The data volume is quite big so uploading the data to a cloud storage is a good idea. We used Softlayer Object Store (http://www.softlayer.com/object-storage) but S3 is also a good choice.

To ease uploading the data we used the moveToCloud.pl script from DashDB. You can download it from there.

Storing in a database

The data is highly structured and so a RDBMS is a good fit to hold the data. We have chosen DashDB (http://ibm.com/software/data/dashdb) to hold the data. DashDB is an in-memory database engine hosted on Bluemix (http://bluemix.net), IBM’s PaaS platform.

To use DashDB login into Bluemix and create a DashDB service. The free tier is sufficient for these tests.

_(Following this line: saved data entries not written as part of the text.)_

Computed values

At the PBE+D3 level, Cr2K3P3S12 in P21/c (remark: it relaxed far from the starting structure; in its own antiferromagnetic order) shows a magnetic moment of 0.00 μB per atom.
According to B3LYP, C15 Zn2Hf in Fd-3m has a magnetic moment of 0.32 μB per atom.
At the HSE06+D3 level, lacunar spinel V4GaSe8 in F-43m shows a magnetic moment of 0.54 μB per atom. Measurements on V4GaSe8 (rhombohedral distorted lacunar spinel, R3m) find a saturation moment per atom of 0.06538 μB (1.8 K, SQUID magnetometry).
According to revPBE, fluorite TbO2 in Fm-3m (4f electrons in the valence) (remark: in its own antiferromagnetic order) has a magnetic moment of 0.00 μB per atom.
At the BLYP level, 9R-BaRuO3 in R-3m shows a magnetic moment of 0.00 μB per atom. As measured, BaRuO3 (3C cubic perovskite, Pm-3m) has a saturation moment per atom of 0.16 μB.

You can load the data directly into DashDB from Softlayer or S3.

The structure of the tables can be found in the create-tables.sql script

Some adjustments to the data and the definition of views to join the taxi data are defined in update_weather_trip.sql

Analyzing with SQL

The script analysis.sql give some simple analysis on taxi data using SQL.

Analyzing with R

To analyze with R a RStudio interface can be launched directly from DashDB. Go to Analytics->R Scripts to start RStudio

Taxi + Weather

The weather.R scripts uses the data in DashDB to analyze the taxi and weather data.

Shiny + Google Maps

The NYC-Map folder hosts a shiny script to visualize taxi trips on Google Maps. The scripts are based on samples from Fabio Veronesi.